In a conference call with Wall Street analysts, CEO Brian Jenkins and his team explained what went right -- and wrong -- for the business in the fiscal first quarter. Executives also detailed their reasoning for lowering the 2019 demand outlook while continuing to open stores at a record pace.
Let's look at a few investor takeaways from that presentation.
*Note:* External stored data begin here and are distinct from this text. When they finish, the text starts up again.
DFT results

crystal; space group; system; method; remark; result; observed
CrTi4; I4/m, no. 87; (001) biaxial strain, ε = +3%; GGA-PBEsol; -; lowest optical phonon at the zone centre (negative if imaginary) 60.19 cm⁻¹; -
AlLuSi2; P-3m1, no. 164; -; GGA-PBEsol; -; "lowest optical phonon at the zone centre (negative if imaginary) 72.62 cm⁻¹; resistivity from phonons at 300 K (in the basal plane) 17.21 μΩ cm; resistivity from phonons at 300 K (along c) 64.25 μΩ cm; electron-phonon coupling constant λ 0.355; electrons' mean free path at 300 K 9.704 nm"; -
Mg3Y6Al2In; Immm; +4.5% shear strain between [010] and [001]; PET-OMAD-S (machine-learned potential); -; lowest optical phonon at the zone centre (negative if imaginary) 43.65 cm⁻¹; -
γ-magnesium orthogermanate; -; (001) biaxial strain, ε = +1%; r²SCAN; -; "lowest optical phonon at the zone centre (negative if imaginary) 202.9 cm⁻¹; mean electronic relative permittivity 3.179; long-wavelength refractive index (mean over directions) 1.783; birefringence (extraordinary less ordinary index) -0.009"; unstrained Mg2GeO4 (spinel, Fd-3m): refractive index 1.768 (at 589 nm)
molybdic oxide; P63, no. 173; (10-10) biaxial strain, ε = +1.2%; r²SCAN; -; "lowest optical phonon at the zone centre (negative if imaginary) 149.1 cm⁻¹; mean electronic relative permittivity 5.496; long-wavelength refractive index (mean over directions) 2.344"; unstrained MoO3 (Pnma): electronic permittivity 5.31, refractive index 2.3
Al7As4Sb3; R3m; on the lattice of Al7P4Sb3; SevenNet-0 (machine-learned potential); -; lowest optical phonon at the zone centre (negative if imaginary) 23.14 cm⁻¹; -
Ca3SrS4; P4/mmm, no. 123; [110] axis strained by +1.5%, remaining dimensions unchanged; HSE; -; lowest optical phonon at the zone centre (negative if imaginary) 74.38 cm⁻¹; -
InOsBa2O6; Fm-3m, no. 225; -; MACE-MPA-0 (machine-learned potential); not the ground state; lowest optical phonon at the zone centre (negative if imaginary) -32.94 cm⁻¹; -
AuPtTi; P4/nmm, no. 129; -; HSE; -; lowest optical phonon at the zone centre (negative if imaginary) 65.97 cm⁻¹; -
CV2; P-3m1, no. 164; uniaxial strain ∥ [0001]: +2%; HSE; -; lowest optical phonon at the zone centre (negative if imaginary) 197.5 cm⁻¹; -
Au3Rh; Pm-3m; -; LDA; -; lowest optical phonon at the zone centre (negative if imaginary) 102.5 cm⁻¹; -
beta-zirconium(IV) molybdate; -; -; r²SCAN; -; "lowest optical phonon at the zone centre (negative if imaginary) 65.99 cm⁻¹; mean electronic relative permittivity 4.556; long-wavelength refractive index (mean over directions) 2.134"; -
MnLa2Ba; R3m, no. 160; -; GGA-PBEsol; -; lowest optical phonon at the zone centre (negative if imaginary) 20.78 cm⁻¹; -
wolframite-type zinc molybdenum oxide; -; (100) biaxial strain, ε = -4.5%; GGA-PBEsol; -; lowest optical phonon at the zone centre (negative if imaginary) 105.8 cm⁻¹; -
carbon monoxide; P213, no. 198; -; rev-vdW-DF2; -; lowest optical phonon at the zone centre (negative if imaginary) -27.84 cm⁻¹; -
BiBaAsO6; P312, no. 149; -; MACE-MPA-0 (machine-learned potential); -; lowest optical phonon at the zone centre (negative if imaginary) 77.61 cm⁻¹; -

## GeSi5 [No. 44], at p = 4 GPa
Tersoff (force field) results
volume: 19.6 Å³ per atom

## GeO4Sn [No. 65]
rigid-ion Morse (force field) results
volume: 10.6 Å³ per atom

## Cd-Y-Ag compound CdY2Ag [No. 123], ε_biax = -2.4% in the (001) plane
DFT (PBEsol) results
volume: 23.8 Å³ per atom

## KYS2 (potassium yttrium sulfide) [No. 160]
DFT (PBEsol) results
volume: 25.3 Å³ per atom
experiment: KYS2 (R-3m): volume = 25.54 Å³/atom (293 K, diffraction)

## 1T-PdTe2
BEEF-vdW results
volume: 26.2 Å³ per atom
experiment: volume = 23.90 Å³/atom (113 K, diffraction)

## MgCdSSe [P3m1]
r2SCAN meta-GGA results
volume: 25.7 Å³ per atom

## BaTiPb2O6 (barium titanium lead oxide) [No. 99]
BLYP results
volume: 16.5 Å³ per atom

## CN5Y4Zr2 [No. 12]
DFT (PBEsol) results
volume: 13.6 Å³ per atom

## AsGa2InP2 [No. 119], at p = 1.5 GPa
DFT (PBEsol) results
volume: 22.2 Å³ per atom

## Pb2S3 (lead sulfide) [No. 12]
r²SCAN+rVV10 results
volume: 26.9 Å³ per atom

## Pt-Ru compound PtRu [No. 166]
HSE06 hybrid DFT results
volume: 14.1 Å³ per atom

## Cu-Zn compound Cu3Zn [No. 139]
r2SCAN meta-GGA results
volume: 11.9 Å³ per atom

## Y2AlInO6 (yttrium aluminum indium oxide) [No. 8]
r2SCAN meta-GGA results
volume: 12.8 Å³ per atom

## ferroelectric LiNbO3 [R3c], +1% biaxial strain in the (0001) plane
r2SCAN meta-GGA results
volume: 10.7 Å³ per atom
experiment: unstrained LiNbO3 (R3c): volume = 10.62 Å³/atom (293 K, diffraction)

## BaMnSb (barium manganese antimonide) [No. 129]
HSE06 hybrid DFT results
remark: not the ground state
volume: 30.7 Å³ per atom

## Cs2Li2OIBr [I4mm]
r2SCAN meta-GGA results
volume: 29.2 Å³ per atom

## Zr-Pd compound ZrPd8 [No. 139]
PET-OMat-S (machine-learned potential) results
volume: 15.8 Å³ per atom

## Li2AuH5 [I4mm]
PET-OMat-S (machine-learned potential) results
volume: 9.8 Å³ per atom

## AsGa2Sb [No. 156], at p = 6 GPa
r²SCAN+rVV10 results
volume: 23.5 Å³ per atom

## BaMgZnAl [F-43m], at 1.5 GPa
r²SCAN+D4 results
volume: 24.8 Å³ per atom

## SnGe (tin germanide) [No. 156], ε_biax = -0.75% in the (11-20) plane
GFN1-xTB (tight binding) results
volume: 28.1 Å³ per atom

## As2GeSn [No. 122]
r2SCAN meta-GGA results
remark: doubtful: it relaxed to a cell whose proportions differ from the given one's by over 8%
volume: 25.6 Å³ per atom

## rhombohedral InSe, -1.5% [1-100] uniaxial strain
r²SCAN+D3(BJ) results
volume: 29.4 Å³ per atom

## KMgZnBO3Br2 [R3]
DFT (PBEsol) results
volume: 22.6 Å³ per atom

## 3R-MoSSe [No. 160]
PET-OMat-S+D3(BJ) (machine-learned potential) results
volume: 18.5 Å³ per atom

## Pt-Pd-Li-Cu compound Pt4Pd6LiCu [No. 139]
BEEF-vdW results
volume: 15.2 Å³ per atom

## Hf6Mn3Ni2Ir [Immm]
MACE-MPA-0 (machine-learned potential) results
volume: 16.2 Å³ per atom

## Ba2SSe2Te [No. 1]
mBEEF results
volume: 35.5 Å³ per atom

## Sc-Ir-In-Al compound Sc3IrIn2Al3 [No. 189]
DFT (PBEsol) results
volume: 19.1 Å³ per atom

## Cl5Cs2OTa [No. 107]
TM results
volume: 28.6 Å³ per atom

## Ca2PdPtH8 (calcium palladium platinum hydride) [No. 12]
SCAN+rVV10 results
volume: 10.5 Å³ per atom

## Ca2Rh3As (calcium rhodium arsenide) [No. 166]
SevenNet-l3i5 (machine-learned potential) results
volume: 18.2 Å³ per atom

Within RPBE, ordered PdAs1.5P0.5(10-11) (R-3, #148) is found to have a RPBE dissociative adsorption energy of H2 (adjacent fragments) of 0.33 eV.
AlPdBa(001) (P4/nmm, #129) was studied in RPBE (remark: on (001), nearest to Pd), where its RPBE dissociative adsorption energy of H2 (adjacent fragments) equals -0.93 eV.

According to DFT (r2SCAN), Y3NbO7 in C222_1, No. 20 has a hole mass (along a) of 1.2 m_e, a hole mass (along b) of 3.0 m_e and a hole mass (along c) of 3.3 m_e. At the DFT (r2SCAN) level, Sc2MgRh in Immm, No. 71 shows a wavelength (dip in reflectance) of 440 nm and a reflectance (dip in reflectance) of 44 %. At the DFT (r2SCAN) level, CaSc3Al8 in P3m1, No. 156 shows a states at the Fermi level per eV per atom of its element (Ca 3d) of 0.54, a states at the Fermi level per eV per atom of its element (Sc 3d) of 1.24 and a states at the Fermi level per eV per atom of its element (Al 3p) of 0.31. According to DFT (r2SCAN), Au4SnSb in C2/m has a resistivity times mean free path along worst axis of 11.3 ×10⁻¹⁶ Ω m². According to DFT (r2SCAN), LaMg6Si2 in P4/mmm, No. 123 (remark: metallic, and in good metals electrons carry most of the heat) has a bulk over shear modulus of 1.42, a longitudinal sound speed of 6.05 km/s, a transverse sound speed of 3.65 km/s, a mean sound speed of 4.03 km/s, a Debye temperature of 428 K and a minimum lattice thermal conductivity of 0.95 W/(m K). At the DFT (r2SCAN) level, beta-MoGe2 shows a mean Bader basin volume (Mo) of 15.1 Å³ and a mean Bader basin volume (Ge) of 15.0 Å³. At the DFT (r2SCAN) level, MgGaGe in R-3m, No. 166 shows a states at the Fermi level of 0.24 per eV per atom. According to DFT (r2SCAN), La3ZnGa3Ge2 in P-62m, No. 189 (remark: metallic, and in good metals electrons carry most of the heat) has a bulk over shear modulus of 2.74, a longitudinal sound speed of 3.90 km/s, a transverse sound speed of 1.93 km/s, a mean sound speed of 2.17 km/s, a Debye temperature of 227 K and a minimum lattice thermal conductivity of 0.53 W/(m K). According to r2SCAN+rVV10, MgInGaSe4 in I-4 has a field gradient Vzz (Se) of -20.4 ×10²¹ V/m² and a field gradient's asymmetry (Se) of 0.71. At the r2SCAN+rVV10 level, C8H2Cu2O6 in R-3 shows a magnetic moment of 0.00 μB per atom. According to r2SCAN+rVV10, K3CrNp3S8 in R-3m, No. 166 has a magnetic moment of 0.93 μB per atom. At the r2SCAN+rVV10 shifted to the HSE06 gap level, TlSnBrF2 in P2_1/m, No. 11 shows a refractive index at long wavelengths of 2.08, an electronic permittivity of 4.32, a refractive index at 589 nm of 2.17, a birefringence at long wavelengths of 0.121, a birefringence at 589 nm of 0.149 and a Abbe number of 15.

r2SCAN+rVV10 run on CaAl2Te4 (#125) finished: E_form = -0.92 eV/atom
r²SCAN run on MoPt (#51) finished: flat-surface solar absorptance = 38 %, −Re(ε)/Im(ε) at a wavelength of 633 nm = 0.00, reflectance (633 nm) = 57 %, light transmittance τv of a layer of thickness 10 nm under daylight illumination = 13 %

Computed values

SnCo2Ge (P21/c), (0 0 1) face, 13.4 Å thick layer / HSE06 (remark: doubtful: it includes the strain energy of another functional's geometry) / E_surf: 2.3 J m⁻²
Ti2SiAs3 (P-4m2), Hf_Ti center, 1/8 substitution / HSE06 (remark: doubtful: it includes the strain energy of another functional's geometry) / ΔE_sub: -0.2 eV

First-principles data

AgAuTe4 (No. 13) was studied in MS2, where its formation energy equals -0.07 eV/atom.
Computed values

* tetragonal HgCdGeS4 (space group I-4): HSE06+D3 calculated energy band gap 2.47 eV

| Compound | Symmetry | Case | Method | Result | experiment |
|---|---|---|---|---|---|
| Pd | Fm-3m | - | DFT (PBEsol) | volume per atom 15 A^3/atom | volume 14.71 Å³/atom (diffraction) |
| berndtite (tin(IV) sulfide) | P-3m1, no. 164 | ε_[1-100] = -0.75%, uniaxial | SevenNet-l3i5+D3(BJ) (machine-learned potential) | elastic strain energy 0.392 meV/atom; uniaxial stress (+ tensile, − compressive) -0.747 GPa | - |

Calculated properties

We ran LAK on r²SCAN geometries on an O vacancy holding two H (charge +1; as two H on metals; the missing O was bonded to 2 Ga and 2 Zn; nearest metals Ga at 1.8 Å, Zn at 2.1 Å, Ga at 2.7 Å, Zn at 3.0 Å and Zn at 3.6 Å) in amorphous InGaZnO4 of low density (5.24 g/cm³) (remark: not checked against measurements; a learned potential made the glass; the structure isn't a minimum in HSE06; this form is never the stable one in HSE06) and found that its second-moment width √M2 of the full In, Ga and H ESR hyperfine envelope is 16.1 mT, its standard deviation of the full EPR spectrum due to In, Ga and H hyperfine splittings excluding the largest-contributing nucleus is 7.8 mT and its spin participation number divided by the number of atoms in the cell (N ≈ 170) is 0.037.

Image source: Getty Images.
Why the shortfall
Our comparable store sales were unfavorably impacted by this year's Easter calendar shift. Also, the combination of competitive intrusion and cannibalization continued to be a greater headwind compared to the same period last year.
-- CFO Scott Bowman
Dave & Buster's in late March posted its first comparable-store sales increase since 2017. Management noted at the time that comps remained strong through the first few weeks of fiscal 2019. However, demand turned lower in the following weeks so that comps surprisingly slipped back into negative territory. Executives said the calendar shift around the Easter holiday played a role in the disruption, but that competition also harmed growth trends.
Dave & Buster's managed higher sales in the amusements section, but those gains came entirely from rising prices as customer traffic continued to decline. "Comparable store sales were below expectations," Jenkins noted.
We are working to drive awareness of our food and beverage improvements but expect this will take time.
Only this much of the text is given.